There might be business deals you can safely write up on a restaurant placemat. The sale of your business isn’t one of them. Yes, the “keep it simple” principle has its limits. To protect your legal and financial interests, you need to put together a detailed sales contract for you and the buyer to sign.
Here are 10 items to consider including in your sales contract:
1. What the Buyer Is Buying
Usually the buyer will purchase business assets. These typically include the furniture, fixtures and equipment. The assets also might include lease rights, phone numbers, the business name and a catchall called goodwill. While buyers prefer to take assets, if your business is a corporation, there’s another way to go: You can sell the corporate stock. The buyer will then own the corporation, which, in turn, owns the assets. There can be some tax advantages for you if you sell the stock rather than the assets. See your accountant for details.
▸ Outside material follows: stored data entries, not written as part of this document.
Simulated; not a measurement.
{"formula": "Ga(SO4)F", "space_group": "P-1", "property": "refractive index and optical absorption", "method": {"name": "r²SCAN by independent particles, moved to HSE06's gap, without excitons, local fields, phonons or spin–orbit coupling", "program": "dft", "known_error": "In our tests on 54 crystals with direct gaps over 1.2 eV, it missed the refractive index measured below the gap by 3% on average, while Abbe numbers were about a quarter too high, and absorption near the edge was often only half the measured."}, "notes": ["The onsets share the error of HSE06's gap. In our tests on 19 crystals other than halides to which it gave over 6 eV, HSE06 missed the measured gap, mostly an edge of absorption, by 0.65 eV on average, and was usually too narrow.", "The remaining notes are on the crystal's structure and ground state.", "The gap in r²SCAN is typically 20 to 30% too narrow, by our tests."], "values": {"refractive_index_at_long_wavelengths": 1.62, "electronic_permittivity": 2.61, "refractive_index_at_589_nm": 1.63, "refractive_index_at_589_nm_by_polarisation": {"at 39° from c": 1.62, "at 15° from b": 1.63, "at 34° from a": 1.64}, "birefringence_at_long_wavelengths": 0.017, "birefringence_at_589_nm": 0.019, "abbe_number": 81, "onset_of_direct_absorption_at_1_per_μm_eV": 7.34, "onset_above_band_gap_eV": 0.78, "onset_of_direct_absorption_at_10_per_μm_eV": 8.19, "direct_absorption_at_589_nm_per_μm": 0, "efficiency_of_an_ideal_solar_cell_0.5_μm_thick_by_direct_absorption_percent": 0.0}, "structure": {"cell": {"a": 5.101, "b": 5.053, "c": 7.24, "alpha": 67.61, "beta": 68.44, "gamma": 83.83}, "sites": [["Ga", "1a", 0, 0, 0], ["Ga", "1g", 0, 0.5, 0.5], ["S", "2i", 0.3595, 0.0698, 0.2616], ["O", "2i", 0.2403, 0.2016, 0.4229], ["O", "2i", 0.2159, 0.1703, 0.1045], ["O", "2i", 0.3392, 0.8433, 0.8468], ["O", "2i", 0.3325, 0.7541, 0.369], ["F", "2i", 0.0627, 0.351, 0.7628]], "relaxed_in": "r²SCAN", "starting_structure": "a calculated one from the Open Quantum Materials Database"}, "ground_state": {"method": "r²SCAN", "program": "dft", "energy_above_hull_meV_per_atom": 0, "magnetic_order": "none"}, "notes_on_the_results": {"notes": ["Every transition is moved up by 1.29 eV, which makes the least direct gap 6.57 eV, as in HSE06. That is also its band gap.", "The transition across r²SCAN's least direct gap, at Γ, is forbidden or nearly so: its Kane energy 2|p|²/m is under 0.01 eV. The first transition at that point whose mean Kane energy is 1 eV or more lies 1.76 eV higher.", "Direct absorption that is under 1 per μm, but can still matter in a thick piece, begins at the least direct gap of 6.57 eV.", "Some polarisation reaches 1 per μm at 7.22 eV, and at 7.43 eV all of them do, a spread of 0.21 eV. The first polarisation lies at 41° from c and the last at 42° from b, 90° apart.", "Up to 14 eV, the mean ε₂, smoothed, has peaks of 1.5 at 9.3 eV and 3.6 at 12.0 eV."]}, "run_times": {"this_property": ["HSE06 single point with band energies (14 atoms, 45 k-points, bands at 8 k-points): 22 s on 16 vCPUs (AMD EPYC).", "r²SCAN single point with independent-particle optics, 2 runs (14 atoms, 120 k-points): 20 s (1 k-point for the optics, 25 empty bands) and 6.8 min (38 empty bands) on 4 vCPUs (AMD EPYC).", "Together these used 34 vCPU-minutes."]}}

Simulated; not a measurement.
{"formula": "Fe2CoRh6", "space_group": "Fmmm", "property": "magnetic ground state among collinear orders", "method": {"name": "r²SCAN", "program": "dft", "known_error": "On metals of V to Ni other than oxides and halides in our tests, it told rightly whether a magnet has a net moment or is an antiferromagnet in 82 of 96, made strong magnets' net moments 14% too large on average, and gave moments to 13 of 22 that have no magnetic order. Its competing phases and elements may have used any of our builds. Put on one zero, their energies agreed within 0.13 meV per atom in nine of ten, but about one magnetic run in fifty ended in another state."}, "notes": ["The moments are spins alone, and a site's is that within a sphere whose radius is about 0.4 of its atom's shortest bond.", "A label such as Rh1 counts that element's sites, in the structure's order.", "r²SCAN puts the magnetic metals Cr, Fe and Co too low in energy beside many of their compounds, so one that has been made can seem unstable, most of all where that element is among its competing phases.", "Plain r²SCAN's moments in the antiferromagnetic metals that we tested were about right where the measured ones are large, but 1 to 2 μB too high where those are about 2 μB or less. Plain r²SCAN also gives moments, small or large, to many metals that have no magnetic order."], "caution": "Some of these results are doubtful; see the notes after them.", "structure": {"cell": {"a": 3.805, "b": 11.024, "c": 11.367}, "sites": [["Fe", "8i", 0, 0, 0.3405], ["Co", "4a", 0, 0, 0], ["Rh", "8h", 0, 0.3358, 0], ["Rh", "16m", 0, 0.1608, 0.1672]], "relaxed_in": "r²SCAN", "starting_structure": "a calculated one from the Alexandria database"}, "values": {"magnetic_order": "antiferromagnetic", "kind_of_order_is_decided_in_this_method": true, "net_moment_μB_per_formula_unit": 0.0, "site_moments_μB": {"Fe": [3.24, -3.24], "Co": [2.11, -2.11], "Rh1": [0.39, -0.39], "Rh2": [0.46, -0.46]}, "list_of_orders": [{"order": "the ground state's order (spins opposed in none of the Co–Fe pairs at 2.63 Å, none of the Fe–Fe pairs at 2.80 Å and all of the Co–Fe pairs at 5.79 Å)", "energy_meV_per_magnetic_atom": -45}, {"order": "spins opposed in none of the Co–Fe pairs at 2.63 Å, all of the Fe–Fe pairs at 2.80 Å and all of the Co–Fe pairs at 5.79 Å", "energy_meV_per_magnetic_atom": -40}, {"order": "spins opposed in none of the Co–Fe pairs at 2.63 Å, all of the Fe–Fe pairs at 2.80 Å and none of the Co–Fe pairs at 5.79 Å", "energy_meV_per_magnetic_atom": -34}, {"order": "parallel spins", "energy_meV_per_magnetic_atom": 0}, {"order": "spins opposed in all of the Co–Fe pairs at 2.63 Å, all of the Fe–Fe pairs at 2.80 Å and none of the Co–Fe pairs at 5.79 Å", "energy_meV_per_magnetic_atom": 24}, {"order": "Co opposed to Fe (spins opposed in all of the Co–Fe pairs at 2.63 Å, none of the Fe–Fe pairs at 2.80 Å and all of the Co–Fe pairs at 5.79 Å)", "energy_meV_per_magnetic_atom": 48}]}, "ground_state": {"method": "r²SCAN", "program": "dft", "energy_above_hull_meV_per_atom": 73}, "notes_on_the_results": {"notes": ["By their coarse meshes of k-points, the list's energies can be several meV off.", "Spins are parallel out to 5.43 Å, and opposed in all of the Co–Fe pairs at 5.80 Å and in all of the Co–Co pairs at 5.83 Å. The spins form alternating (010) layers, 5.5 Å apart.", "This is the lowest state found from 13 collinear starts. The list's distances and energies, per Fe or Co atom, are from rougher runs with fewer k-points, on the structure relaxed from parallel spins. With the two compared states relaxed and with the full k-points, this state lies 49 meV per Fe or Co atom below parallel spins. The list leaves out further states, from −19.7 up."]}}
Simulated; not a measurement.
{"formula": "Ti2AlC", "space_group": "P6_3/mmc", "property": "sound speeds, the Debye temperature, and rough estimates of the thermal conductivity", "method": {"name": "Christoffel's equation for sound, starting from the crystal as relaxed in SCAN", "program": "VASP 6.6.1", "run_in": "SCAN", "by_quantity": ["Debye temperature, longitudinal speed of sound, transverse speed of sound: SCAN, from the elastic constants"], "in_general": "The elastic constants, from strained cells in the ground state's own method, give the speeds and the Debye temperature. Cahill's model gives the conductivity of a glass, and Slack's formula a rough one for the crystal, with no scattering calculated and the anharmonicity guessed from Poisson's ratio. In our test on 51 measured crystals, with r²SCAN's elastic constants, Slack's was typically off by a factor of 2.6, either way. The ground state's own program gives the stresses. Our own scripts fit the elastic constants to them, and apply the published formulas."}, "structure": {"cell": {"a": 3.053, "c": 13.663}, "sites": [["Ti", "4f", "1/3", "2/3", 0.5836], ["Al", "2c", "1/3", "2/3", 0.25], ["C", "2a", 0, 0, 0]], "relaxed_in": "SCAN", "starting_structure": "a calculated one from the Materials Project"}, "values": {"longitudinal_sound_speed_of_a_polycrystal_in_km/s": 8.77, "shear_sound_speed_of_a_polycrystal_in_km/s": 5.52, "Debye_mean_of_the_sound_speeds_in_km/s": 6.07, "highest_sound_speed_in_any_direction_in_km/s": 9.0, "lowest_sound_speed_in_any_direction_in_km/s": 5.38, "acoustic_impedance_of_a_polycrystal_in_MRayl": 35.6, "Debye_temperature_from_the_elastic_constants_in_K": 754, "least_lattice_thermal_conductivity_at_300_K_by_Cahill's_model_in_W/(m_K)": 1.4, "lattice_thermal_conductivity_at_300_K_by_Slack's_formula_in_W/(m_K)": null}, "notes_on_the_results": {"notes": ["Sound, from the elastic constants by VASP's SCAN: in a polycrystal 8.77 km/s lengthwise and 5.52 in shear, from a bulk modulus of 147 GPa, a shear modulus of 124 GPa and a density of 4.06 g/cm³. Its acoustic impedance is 35.6 MRayl.", "The three waves' speeds in km/s are 9.00, 5.69 and 5.38 along a; 8.44, 5.38 and 5.38 along c. Over all directions they range from 5.38 to 9.00.", "Debye temperature: 754 K, from a mean speed of 6.07 km/s, which is over the single crystal's directions and weights the slowest waves most.", "Cahill's model gives 1.40 W/(m K) at 300 K for the conductivity that its lattice would have as a glass, which is roughly the least that it could have.", "In SCAN it is a metal, whose electrons carry and scatter heat, so Slack's estimate is left out."]}, "run_times": {"this_calculation": ["The learned potential PET-OMat, finite-difference Hessian to precondition DFT's relaxation, 4 runs (8 atoms): 9 to 13 s each on 4 vCPUs (Intel Xeon), summing to 41 s.", "VASP, SCAN relaxation in a fixed cell for the elastic constants, 2 runs (8 atoms, 2,420 k-points): 4.5 min (3 steps) and 7.3 min (4 steps) on 16 vCPUs (Intel Xeon).", "VASP, SCAN relaxation in a fixed cell for the elastic constants, 2 runs (8 atoms, 2,420 k-points, 4 steps): 16 to 29 min each on 32 vCPUs (AMD EPYC).", "Together these used 27 vCPU-hours."]}}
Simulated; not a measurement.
{"formula": "BaScSn", "space_group": "P4/nmm", "property": "electric field gradients and quadrupole couplings", "method": {"name": "r²SCAN", "program": "dft", "known_error": "In our tests on 74 crystals, none a known magnet or with a U, 83 quadrupole couplings lay typically 10% from the measured ones, but small ones can be far off, and in four salts with nearly degenerate d orbitals Fe's Mössbauer splittings were mostly 1.6 to 3 times too large."}, "notes": ["The gradients are for atoms at rest. Vzz is the tensor's principal value of largest size. A coupling is the size of eQVzz/h, for the isotope's tabulated quadrupole moment Q (Stone, IAEA, INDC(NDS)-0833, 2021).", "Spin–orbit coupling is left out, which can move the gradients at and beside Sn. In our tests it moved some heavy elements' by next to nothing, and Bi's in Bi₂Se₃ by over half.", "The gradients are those of the magnetic state, whose order, uneven filling of the orbitals or slight distortion can give a site a gradient or an asymmetry that the structure's symmetry forbids. Where it makes a site's atoms differ, the largest is given. An NQR line leaves out the hyperfine field of that order, which would split it.", "The remaining notes are on the crystal's structure and ground state.", "r²SCAN can give a metal moments that are too large, or that the real one lacks, and can choose the wrong order."], "caution": "Some of these results are doubtful; see the notes after them.", "values": {"sites": {"Ba": {"Vzz_1e21_V_per_m2": 0.69, "asymmetry": 0.0, "isotope": "137Ba", "quadrupole_coupling_size_MHz": 3.92, "highest_NQR_line_MHz": 1.96}, "Sc": {"Vzz_1e21_V_per_m2": 0.98, "asymmetry": 0.0, "Vzz_axis": "along c", "isotope": "45Sc", "quadrupole_coupling_size_MHz": 5.23, "highest_NQR_line_MHz": 1.12}, "Sn": {"Vzz_1e21_V_per_m2": 4.55, "asymmetry": 0.0}}}, "structure": {"origin_choice": 2, "cell": {"a": 4.856, "c": 8.777}, "sites": [["Ba", "2c", 0.25, 0.25, 0.3446], ["Sc", "2a", 0.75, 0.25, 0], ["Sn", "2c", 0.25, 0.25, 0.7903]], "relaxed_in": "r²SCAN", "starting_structure": "a calculated one from the Alexandria database"}, "ground_state": {"method": "r²SCAN", "program": "dft", "energy_above_hull_meV_per_atom": 17, "magnetic_order": "antiferromagnetic"}, "notes_on_the_results": {"notes": ["At Ba and Sn, a coarser mesh of k-points may change the gradient by up to a quarter, or by 0.04 × 10²¹ V/m² where it is small."]}, "run_times": {"this_property": ["r²SCAN single point with electric field gradients, 2 runs (12 atoms, spin-polarised): 23 s (196 k-points) and 45 s (484 k-points) on 16 vCPUs (AMD EPYC)."]}}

2. The Buyer’s Investigation
The buyer might want some time after signing the sales contract to further check out the business — for example, looking into financial statements and tax returns. That’s usually no problem. But protect yourself by keeping the checkout period short. Then, if the buyer decides to walk away, you’ll be able to quickly resume marketing of the business. Have the buyer acknowledge in writing that your business information is confidential and won’t be divulged to others without your permission.
3. The Down Payment
Seller financing is common. The buyer makes a down payment and then pays you the balance (with interest) over the next three to five years. The more the buyer has invested in the business, the more likely you’ll get paid on time; the buyer won’t want to lose what’s been invested. So try for a down payment of at least 25 percent. One-third is even better. Of course, before you agree to terms other than 100 percent cash, you’ll want to see the buyer’s financial statement and get a credit report.
4. Security for the Balance
You should retain a security interest in the assets until the full balance is paid. That way, if the buyer gets behind in paying you, you can take back the assets you sold. Another way to protect yourself is to have the buyer’s spouse co-sign for the debt so you can reach their jointly owned assets if the buyer doesn’t pay. If you’re really nervous about being paid – and the buyer is willing – see if you can further protect yourself by having the buyer give you a mortgage or deed of trust on the buyer’s house.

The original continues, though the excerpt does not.